According to the description in Tokyo MoU’s NIR, NIR has taken into account the impact of ship’s inherent attributes such as flag and ship age on ship risk. Therefore, in order to verify the effectiveness of NIR, whether NIR is implemented or not is taken as a separate variable in this study. In addition, both traditional PSC inspection and NIR are directly related to ship deficiencies and detention. The change of accident rate is the most intuitive condition to evaluate the effectiveness of inspection. All nodes in the model include two states: yes and no. For variable NIR, state “yes” represents new inspection regime is still not implemented and state “no” indicates it is after implementation of NIR. Figure 1 shows the model in this study. The probability distribution of each state of all nodes is shown in Figure 2.

4. Results Discussion

From the inspection data, there are 114,095 inspection cases during 3 years before the implementation of NIR and there are 123,038 inspection cases during 3 years after the implementation of NIR. The amount of inspection after the implementation of NIR increases slightly. Too much inspection will both increase the burden of ports and make shipowners face higher cost, so it should be concerned about the effectiveness of each inspection instead of the number of inspections. Therefore, the impact of NIR on ship deficiencies and detention still needs to be analyzed. Table 1 describes the impact of NIR on ship deficiencies and detention before and after implementation, as well as the change of accident rate.

Figure 1. The model in this study.

Figure 2. The probability distribution of all nodes.

Table 1. The effects of NIR on other variables.
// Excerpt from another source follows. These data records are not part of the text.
Calculated properties

According to PBEsol+SOC, Ti2Br5Cl [Amm2] (on the lattice of Zr2Br5Cl) has a theoretical electronic band gap of 0.00 eV.
Measurements on Zn2GeO4 (R-3) find a band gap of 4.68 eV. At the r2SCANh level, Zn2GeO4 [I-42d] shows a theoretical electronic band gap of 3.46 eV.
According to MS0, orthorhombic PdNi2CoIn2 [Cmmm, #65] has a theoretical electronic band gap of 0.00 eV.
According to LMBJ, tetragonal SrMg2P2 [I4/mmm, #139] has a theoretical electronic band gap of 1.26 eV.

First-principles data

## SrZnGe (No. 194)
DFT (r2SCAN) results
formation energy per atom: -0.63 eV atom⁻¹

## LaLu₃O₆ (No. 26)
DFT (PBE) results
formation energy per atom: -3.42 eV atom⁻¹

## KInI2 (P4/mmm)
DFT (r2SCAN) results
formation energy per atom: -1.11 eV atom⁻¹

## LuPd2Al (Fm-3m)
DFT (PBE) results
formation energy per atom: -0.88 eV atom⁻¹

## CrBTeO₅ (No. 11)
r²SCAN+U results
formation energy per atom: -1.96 eV atom⁻¹

## LiNbN₂ (No. 10)
r²SCAN+rVV10 results
formation energy per atom: -1.08 eV atom⁻¹

## Rb₂ZnF₄ (No. 55)
r²SCAN+rVV10 results
formation energy per atom: -2.80 eV atom⁻¹

## NaInSe₂ (No. 166)
hybrid DFT (HSE06) results
formation energy per atom: -0.93 eV atom⁻¹

## Ca4MnO5 (C2/m)
r²SCAN+U results
formation energy per atom: -3.01 eV atom⁻¹

## Cs₃PO₃Se (No. 11)
DFT (r2SCAN) results
formation energy per atom: -2.08 eV atom⁻¹

## MnFeAlO4 (Imma)
r²SCAN+U results
formation energy per atom: -2.32 eV atom⁻¹

## KTbTe₄ (No. 125)
DFT (r2SCAN) results
formation energy per atom: -1.11 eV atom⁻¹

## CaAgBr₃ (No. 164)
optB86b-vdW results
formation energy per atom: -1.36 eV atom⁻¹

## U3O8 (P-62m)
DFT (r2SCAN) results
formation energy per atom: -3.43 eV atom⁻¹
experiment: U3O8 (Amm2): formation enthalpy -3.365 eV/atom (298 K)

## LiNi₂H₃ (No. 164)
DFT (r2SCAN) results
formation energy per atom: -0.15 eV atom⁻¹

## LiV3O6(TeO3)2 (P-1)
DFT (r2SCAN) results
formation energy per atom: -2.03 eV atom⁻¹

## Np₂AgAu₃Ge₄ (No. 115)
DFT (r2SCAN) results
formation energy per atom: -0.40 eV atom⁻¹

## CsMg₄Sb₂P (No. 123)
r²SCAN+rVV10 results
formation energy per atom: -0.67 eV atom⁻¹

## VRuP (No. 62)
DFT (r2SCAN) results
formation energy per atom: -0.80 eV atom⁻¹

## α-RuP₄ (No. 14)
DFT (r2SCAN) results
formation energy per atom: -0.51 eV atom⁻¹

## HfTiRh₂Sb₂ (No. 122)
DFT (r2SCAN) results
formation energy per atom: -0.99 eV atom⁻¹

## MnTiI2Cl2 (P2/m)
r²SCAN+U+rVV10 results
formation energy per atom: -1.34 eV atom⁻¹

## Nd2Hf2O7 (Fd-3m)
DFT (r2SCAN) results
formation energy per atom: -3.80 eV atom⁻¹

## KLiYF₅ (No. 14)
DFT (r2SCAN) results
formation energy per atom: -3.81 eV atom⁻¹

As Table 1 shown, the proportion of ships with deficiencies before and after implementation of NIR do not change significantly, which is 70%. This shows that the implementation of NIR has not effectively reduced the number of substandard ships. For detained ships, ship detention rate before implementation of NIR is 4%, but after implementation of NIR, it is 3%. The detention rate has decreased, which indicates that fewer ships have serious defects that will affect maritime safety and lead to ship accident. From the point of view of ship accidents, ship accident rate has not changed. This manifests that NIR has not effectively improved maritime safety.

5. Conclusion

This study uses BN to analyze the changes of ship deficiencies, detention rate and accident rate before and after the implementation of NIR for Tokyo MoU. Then it explores the effectiveness of the NIR implemented by Tokyo MoU and puts forward relevant suggestions based on research results. It has been discovered that the proportion of defective ships does not change obviously before and after implementation of NIR, but ship detention rate decreased. This indicates that although NIR cannot effectively reduce the number of substandard ships, the number of ships with serious defects is reduced so the possibility of ships being detained is reduced. For ship accident, NIR cannot effectively reduce the ship accident rate, which demonstrates that NIR has done a less job in reducing ship risks and it has not effectively improved maritime safety. Therefore, the effectiveness of NIR for Tokyo MoU needs to be further improved. This study suggests that Tokyo MoU should further strengthen PSC inspection of ships. Besides, more strict supervision and control should be carried out over defective ships to reduce the number of ships with defects.

This study also has some limitations. This study only considers whether the ship has deficiencies. If the number of ship defects can be added to the analysis, research results will be more perfect. The changes in ship risk levels are added into future studies, which would give a better indication of the effectiveness of NIR.

Conflicts of Interest

The authors declare no conflicts of interest regarding the publication of this paper.